The appeals, based on legal technicalities, argued that the convictions should be overturned due to a series of alleged infractions of due process in their March 1 trial, the relatives and legal representatives said in recent days.

"We believe the sentence was unfair and we are exercising our right under the law to appeal it," said Magalys de Armas, wife of the best known of the four dissidents, Vladimiro Roca.

Diplomats and analysts in Cuba were skeptical, however, that the appeals, filed several weeks ago and without a specific time limit for a response from the court, would have any effect.

Havana was more likely to make concessions to foreign political pressure than to the four's legal teams, although that also appeared a distant prospect, they added.

Roca, 56, a former Cuban fighter pilot and son of the island's late communist hero Blas Roca, is serving the stiffest sentence of five years after the group was convicted of inciting sedition on the communist-ruled Caribbean island.

Dissident academic Felix Bonne, 59, and lawyer Rene Gomez Manzano, 55, received four-year sentences, while economist Marta Beatriz Roque, 53, got 3-1/2 years.

The conviction of the four drew a wave of international criticism -- including from Cuba's biggest commercial partners Canada, Spain and Italy, but also from major Asian and Latin American nations such as Brazil and Japan.

The four have claimed they are representatives of peaceful opposition to President Fidel Castro's one-party rule -- an argument accepted by various governments around the world that have pressured Havana on their behalf.

But the Castro government rejects the word dissident, labeling the four as mercenaries and traitors whose foreign support comes from a "colossal anti-Cuban campaign" stirred by U.S. policy on Cuba and Western media distortions.

Cuba says the four were specifically proved guilty of receiving material backing from the United States, urging an election boycott, intimidating foreign investors, contacting anti-Castro exile "terrorist" groups and inciting Cubans abroad to make financial remittances conditional on change.

The four were arrested July 1997, shortly after issuing documents and holding news conferences criticizing the ruling Communist Party and urging political and economic reforms.

The appeals avoided the trial's political nature to try to pick holes in the prosecution case on specific points of law.

The appeal for Roque and Roca, drawn up by Cuban defense lawyer Amelia Rodriguez and seen by Reuters, alleged that certain evidence against the four was introduced in the trial without prior revelation by the prosecution, therefore "leaving them in a state of indefense."

Rodriguez also argued the four were not proven to have incited sedition, because no seditious acts resulted from their exhortations.
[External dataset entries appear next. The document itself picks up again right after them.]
DFT (PBEsol) gives Sc2Sn2O7 in C2/m a mean electron effective mass of 0.47 m_e.

SCAN+rVV10 predicts that Rb2NaSmCl6 in Fm-3m (at the lattice parameters of Cs2NaSmCl6) has a net magnetic moment of 0.50 μB/atom.

LAK predicts that Mg2ZnSe2Te in Cmc2_1 has a mean electron effective mass of 0.20 m_e.

DFT (PBEsol) predicts that FeRuPd2 in P3m1 has a density of 11.45 g/cm³, a mean distance to the nearest neighbour of 2.559 Å, a lattice constant a of 2.676 Å, a lattice constant c of 8.644 Å and a mean distance from the Ru site to its 12 nearest neighbours of 2.647 Å.

DFT (r2SCAN) gives SrMgAg2In2 in P-3m1 a formation energy of -0.32 eV/atom.

DFT (r2SCAN) predicts that TiVN2 in R-3m (-1.5% equibiaxial strain in (0001)) has a calculated band gap of 0.00 eV.

r2SCANh predicts that C12H12N2Te2 in P-1 (+1.5% strain applied along the [001] axis) has a calculated band gap of 2.13 eV.

DFT (PBEsol) predicts that Cu6TiWSe8 in F-43m has a volume of 21.2 Å³/atom.

DFT (r2SCAN) gives Rb2LaInTe4 in P2/m a transverse speed of sound in a polycrystal of 1.631 km/s and an elastic Debye temperature of 159.7 K.

HSE06+D3(BJ) predicts that C6H9N3S2 in P2_1 (at p = 1 GPa) has a calculated band gap of 2.69 eV.

DFT (PBEsol) predicts that SrIrPdO6 in P312 has a formation energy of -1.20 eV/atom.

MACE-MPA-0 (machine-learned potential) gives ZrAgGe in P4/nmm (remark: without LO-TO splitting) a highest zone-center phonon frequency of 207 cm-1.

DFT (r2SCAN) predicts that Mg2CdZnS4 in P3m1 (+1.2% equibiaxial strain in (0001)) has a hole mass (harmonic mean over directions) of 0.705 m_e, an energy relative to the unstrained cell of 2.127 meV/atom and a mean in-plane stress, positive in tension of 1.319 GPa.

DFT (r2SCAN) predicts that In5GaP6 in P3m1 (+1% equibiaxial strain in (0001)) has a lattice constant a of 4.153 Å, a lattice constant c of 20.23 Å, a density of 4.559 g/cm³, a mean distance to the nearest neighbour of 2.517 Å, a shortest distance from P to its first shell of neighbours of 2.376 Å and a longest distance from P to its first shell of neighbours of 2.572 Å.

r2SCAN+D3(BJ) gives C22H8S6 in P-1 a calculated band gap of 1.05 eV.

WC gives hcp Ru in P63/mmc (-1.5% uniaxial strain along [11-20]) a density of states within about 0.2 eV of the Fermi level of 0.807 states/eV per atom, a mean Fermi velocity of 6.525 10⁵ m/s, an energy relative to the unstrained cell of 5.360 meV/atom and a uniaxial stress, positive in tension of -8.559 GPa.

hybrid DFT (HSE06) gives Cd2ZnTe3 in P3m1 a calculated smallest direct gap of 1.675 eV.

DFT (LDA) gives HgAlInS2Te2 in C2 a calculated smallest direct gap of 0.667 eV.

hybrid DFT (HSE06) gives Cu2VGaO4 in P-6m2 (at the lattice parameters of Cu2AlGaO4) a largest spin moment on one atom of 1.834 μB.

rev-vdW-DF2 gives MnNiCl6 in P-31m a volume of 22.2 Å³/atom.

HSE06+D3(BJ) gives SnPt3S3Se5 in Pm (+2% equibiaxial strain in (001)) a calculated smallest direct gap of 1.063 eV.

Hartree-Fock predicts that InAl4P4Sb in R3m ((0001) plane strained biaxially by +3%, remaining dimensions unchanged) has a calculated band gap of 6.43 eV.

WC gives ZrTiN2 in C2/m a calculated band gap of 0.00 eV.

DFT (PBEsol) gives MnFeCoNi in I-4m2 a bulk modulus of 244 GPa.

SevenNet-l3i5 (machine-learned potential) gives Ca2Ge4Se3S3 in P2/m a lowest optical phonon at the zone centre (negative if imaginary) of -96.76 cm⁻¹.

DFT (r2SCAN) gives CdC2N2S2 in C2/c a density of 2.860 g/cm³, a mean distance to the nearest neighbour of 1.472 Å, a lattice constant a of 13.36 Å, a lattice constant b of 5.559 Å, a lattice constant c of 7.179 Å and a β of the conventional cell of 95.52 °.

HISS predicts that Rh2RuAl4 in R3m (-1% biaxial strain in the (0001) plane) (remark: doubtful: the average over energy may be far from the value at the Fermi level itself, and can even change the other way) has a density of states within about 0.2 eV of the Fermi level of 0.381 states/eV per atom.

DD-RSH-CAM gives RbBiS2 in R3m a calculated smallest direct gap of 2.577 eV.

SCAN predicts that HgZnSSe in P6_3mc has a volume of 24.0 Å³/atom.

DFT (r2SCAN) predicts that Cd2SnSiAs4 in Ama2 has a volume of 26.3 Å³/atom.

hybrid DFT (HSE06) predicts that TlAu2PO4 in I-42m has an onset of strong absorption (10 per μm) of 3.142 eV, a reflectance at 589 nm of 17.87 %, a refractive index at 589 nm of 2.464, an extinction coefficient at 589 nm of 0.037, a refractive index at 193 nm of 2.249 and an extinction coefficient at 193 nm of 0.626.

DFT (PBEsol) predicts that ZnBr3 in C2 (at the lattice parameters of CdBr3) has a bulk modulus of 2 GPa.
Simulation summary

Measurements on V2Lu2O7 (pyrochlore, Fd-3m) at ambient pressure find a saturation moment per atom of 0.169 μB (4.2 K). PBEsol predicts that pyrochlore V₂Lu₂O₇ in No. 227 (P = 6 GPa) has a magnetic moment per atom of 0.2 Bohr magnetons per atom.
r²SCAN predicts that GaFe₂La in No. 194 (at the lattice parameters of LaFe₂Si) has a transverse sound velocity vt of the polycrystalline aggregate of 2.294 km s⁻¹ and a Debye temperature from elastic wave velocities of 288.1 K.
PBEsol gives Al5Te6 in C2/m (on the lattice of In5Te6) a mean density of states in a window of roughly ±0.4 eV centred on EF of 0.316 states/eV per atom, a Voigt–Reuss–Hill shear modulus of 15.18 GPa, a Hill-averaged Young's modulus of 35.57 GPa, a ν (Hill average) of 0.171, a polycrystalline longitudinal sound velocity of 2.902 km s⁻¹ and a transverse sound velocity vt of the polycrystalline aggregate of 1.828 km s⁻¹.
PBEsol predicts that Ti₂TaO₆ in No. 163 has a formation energy per atom of -3.0 eV/atom.
PBE0-1/3 predicts that PbCsBr₃ in No. 140 has a calculated energy band gap of 3.6 eV.
BLYP predicts that SnSrAg₂Se₄ in No. 121 (remark: doubtful: it includes the strain energy of another functional's geometry) has a formation energy per atom of -0.7 eV/atom.
WC predicts that CaZrIrAl in F-43m has a ν (Hill average) of 0.323, a polycrystalline longitudinal sound velocity of 4.882 km s⁻¹, a transverse sound velocity vt of the polycrystalline aggregate of 2.494 km s⁻¹ and a Debye temperature from elastic wave velocities of 318.4 K.
HSE06 gives Ge₃SbO₄F₃ in No. 146 (at the lattice parameters of Ge₃PO₄F₃) a calculated energy band gap of 3.5 eV.
Experiment gives ZnS (8-layer polytype, P63mc) a volume of 19.71 Å³/atom (diffraction). TM predicts that 9R-ZnS (remark: doubtful: the cell isn't fully relaxed) has a cell volume per atom of 19 Å3/atom.
r²SCAN gives Sn₇Au₂Ca in No. 139 (+2.25% [001] uniaxial strain, lateral dimensions fixed) a mean density of states in a window of roughly ±0.2 eV centred on EF of 0.404 states/eV per atom and a uniaxial stress (+ tensile, − compressive) of 1.690 GPa.
rev-vdW-DF2 predicts that HfTiTe4 in C2/m has a cell volume per atom of 28 Å3/atom.
PBEsol predicts that Y₂O₂Te in No. 139 (remark: doubtful: two programs disagree under PBEsol) has an optical birefringence (extraordinary minus ordinary) of -0.372.
PBEsol predicts that SnCr₇ in No. 139 (remark: doubtful) has a formation energy per atom of 0.2 eV/atom.
HSE06 gives Sn₂MgPb₂S₅ in No. 166 a calculated Eg^dir of 0.641 eV.
rVV10 gives BiSnNi in No. 166 (remark: without LO-TO splitting) an ω_max(Γ) of 189 1/cm.
PBEsol predicts that TiMgF₆ in No. 163 (-1.5% strain applied along the [0001] axis) has a cell volume per atom of 12 Å3/atom.
rSCAN predicts that NiAs-type NbS in No. 194 (starting from the NiAs-type structure) has a mean density of states in a window of roughly ±0.2 eV centred on EF of 0.658 states/eV per atom and a ⟨vF⟩ of 5.418 10⁵ m/s.
mBJ gives Hg₅Zn₃S₈ in No. 6 a hole effective mass (harmonic mean over directions) of 0.491 m_0.
r²SCAN gives Pd₆GaTe in No. 123 a mean density of states in a window of roughly ±0.2 eV centred on EF of 0.514 states/eV per atom, a Voigt–Reuss–Hill shear modulus of 42.72 GPa, a Hill-averaged Young's modulus of 117.6 GPa, a c11 of 203.1 GPa, a c12 of 135.3 GPa and a c13 of 138.9 GPa.
sX-LDA predicts that ZrBaPI in No. 160 (remark: doubtful: the average over energy may be far from the value at the Fermi level itself, and can even change the other way) has a mean density of states in a window of roughly ±0.2 eV centred on EF of 0.329 states/eV per atom.
rev-vdW-DF2 gives GeAsS3 in C2/m a cell volume per atom of 23 Å3/atom.
r²SCAN predicts that CuV2O6 in P-1 (+2% uniaxial strain along [001]) has a cell volume per atom of 13 Å3/atom.
PET-MAD-S 1.6 (machine-learned potential) gives CsIH6 in R-3m a lowest zone-centre optic mode frequency (negative when imaginary) of -117.6 1/cm.
r²SCAN predicts that Ni₄Pd₅ in No. 71 (+2% [100] uniaxial strain, lateral dimensions fixed) has an avg. NN distance rNN of 2.584 Å, a d_min(Pd–first shell) of 2.562 Å and a distance from palladium to the furthest atom in its first coordination sphere of 2.793 Å.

Foreign investment, for example, kept rising, while there was a 98.35 percent turnout for the 1997 election.

Neither were the four guilty of "social indiscipline" for not belonging to Communist Party grass-roots organizations or not attending public rallies, because Cuban law did not make that obligatory, Rodriguez said.

The four's best-known document, "La Patria es de Todos" (The Fatherland Belongs to All), was the subject of "very subjective appreciations by the court" rather than any concrete proof its contents infringed the law, the appeal added.

The only crimes the four could be found guilty of under Cuban law would be "illicit association" and "clandestine printing," for which they would face a maximum sentence of one year imprisonment, which they all had more than served, she said.

The four have been moved in recent days to separate prisons across Cuba from the Villa Marista security center in Havana where they had been held since the trial.